His wife, Cao Weiping, toils from dawn to sunset in orchards every day during apple season in May and June. She earns $12 a day tying little plastic bags one at a time around 3,000 young apples on trees, to protect them from insects. The rest of the year she works as a substitute store clerk, earning several dollars a day, all going toward their daughter’s education.

Many families in the West sacrifice to put their children through school, saving for college educations that they hope will lead to a better life. Few efforts can compare with the heavy financial burden that millions of lower-income Chinese parents now endure as they push their children to obtain as much education as possible.

Yet a college degree no longer ensures a well-paying job, because the number of graduates in China has quadrupled in the last decade.

Interesting to see that China is falling into the separate-and-unequal trap that we’ve fallen into:

As Ms. Wu approached the national higher-education entrance exams in the spring of 2011, the odds were stacked against her, and heavy costs loomed for her parents as a result.
Youths from poor and rural families consistently end up paying much higher tuition in China than children from affluent and urban families. Yet they attend considerably worse institutions, education finance specialists say.

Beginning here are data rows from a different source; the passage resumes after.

Relaxed structures: Ba4SbBr5

In Ba4SbBr5, every Ba atom was replaced by Ca or Pb. Each began in the structure of Ba4SbBr5, and the atoms and the lattice relaxed within its symmetry.

Ba4SbBr5 (C2/m), relaxed in PBEsol:
{"group": "C2/m", "cell": {"a": 19.472, "b": 4.909, "c": 8.417, "beta": 104.9}, "sites": [["Ba", "4i", 0.064, 0.5, 0.7981], ["Ba", "4i", 0.1536, 0, 0.2953], ["Br", "2c", 0, 0, 0.5], ["Br", "4i", 0.17, 0.5, 0.5539], ["Br", "4i", 0.198, 0.5, 0.1033], ["Sb", "2a", 0, 0, 0]]}

Ca4SbBr5 (C2/m), relaxed in PBEsol:
{"group": "C2/m", "cell": {"a": 18.426, "b": 4.303, "c": 8.49, "beta": 105.45}, "sites": [["Br", "2c", 0, 0, 0.5], ["Br", "4i", 0.1689, 0.5, 0.3382], ["Br", "4i", 0.1691, 0.5, 0.8662], ["Ca", "4i", 0.0035, 0.5, 0.2504], ["Ca", "4i", 0.1693, 0, 0.1126], ["Sb", "2a", 0, 0, 0]]}

Ca4SbBr5 (C2/m), relaxed in r2SCAN:
{"group": "C2/m", "cell": {"a": 18.631, "b": 4.359, "c": 8.573, "beta": 105.35}, "sites": [["Br", "2c", 0, 0, 0.5], ["Br", "4i", 0.169, 0.5, 0.3368], ["Br", "4i", 0.1695, 0.5, 0.8644], ["Ca", "4i", 0.0035, 0.5, 0.2496], ["Ca", "4i", 0.169, 0, 0.1118], ["Sb", "2a", 0, 0, 0]]}

Pb4SbBr5 (C2/m), relaxed in PBEsol:
{"group": "C2/m", "cell": {"a": 19.499, "b": 4.476, "c": 8.786, "beta": 110.53}, "sites": [["Br", "2c", 0, 0, 0.5], ["Br", "4i", 0.1626, 0.5, 0.8858], ["Br", "4i", 0.1693, 0.5, 0.3607], ["Pb", "4i", 0.0046, 0.5, 0.2524], ["Pb", "4i", 0.1682, 0, 0.1286], ["Sb", "2a", 0, 0, 0]]}

Pb4SbBr5 (C2/m), relaxed in r2SCAN:
{"group": "C2/m", "cell": {"a": 19.915, "b": 4.558, "c": 8.838, "beta": 112.24}, "sites": [["Br", "2c", 0, 0, 0.5], ["Br", "4i", 0.1638, 0.5, 0.9024], ["Br", "4i", 0.1672, 0.5, 0.3746], ["Pb", "4i", 0.0025, 0.5, 0.2502], ["Pb", "4i", 0.1682, 0, 0.1437], ["Sb", "2a", 0, 0, 0]]}

Pb4SbBr5 (C2/m), held on the lattice of Ba4SbBr5, relaxed in HSE06:
{"group": "C2/m", "cell": {"a": 19.903, "b": 4.993, "c": 8.551, "beta": 104.84}, "sites": [["Br", "2c", 0, 0, 0.5], ["Br", "4i", 0.1569, 0.5, 0.5614], ["Br", "4i", 0.1755, 0.5, 0.1425], ["Pb", "4i", 0.0674, 0.5, 0.8571], ["Pb", "4i", 0.1238, 0, 0.3422], ["Sb", "2a", 0, 0, 0]]}

Pb4SbBr5 (C2/m), held on the lattice of Ba4SbBr5, relaxed in PBEsol:
{"group": "C2/m", "cell": {"a": 19.472, "b": 4.909, "c": 8.417, "beta": 104.91}, "sites": [["Br", "2c", 0, 0, 0.5], ["Br", "4i", 0.1662, 0.5, 0.5724], ["Br", "4i", 0.1754, 0.5, 0.1422], ["Pb", "4i", 0.0648, 0.5, 0.845], ["Pb", "4i", 0.131, 0, 0.3401], ["Sb", "2a", 0, 0, 0]]}

Pb4SbBr5 (C2/m), held on the lattice of Ba4SbBr5, relaxed in r2SCAN:
{"group": "C2/m", "cell": {"a": 19.718, "b": 4.996, "c": 8.57, "beta": 104.95}, "sites": [["Br", "2c", 0, 0, 0.5], ["Br", "4i", 0.1642, 0.5, 0.5642], ["Br", "4i", 0.1774, 0.5, 0.1393], ["Pb", "4i", 0.0665, 0.5, 0.853], ["Pb", "4i", 0.1291, 0, 0.3415], ["Sb", "2a", 0, 0, 0]]}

The reason is that few children from poor families earn top marks on the national exams. So they are shunted to lower-quality schools that receive the smallest government subsidies.
The result is that higher education is rapidly losing its role as a social leveler in China and as a safety valve for talented but poor youths to escape poverty. “The people who receive higher education tend to be relatively better off,” said Wang Jiping, the director general of the Central Institute for Vocational and Technical Education in China.

Top four-year universities in China have resisted pressure to expand enrollments. So roughly half of all college students now attend a growing number of less prestigious three-year polytechnics instead.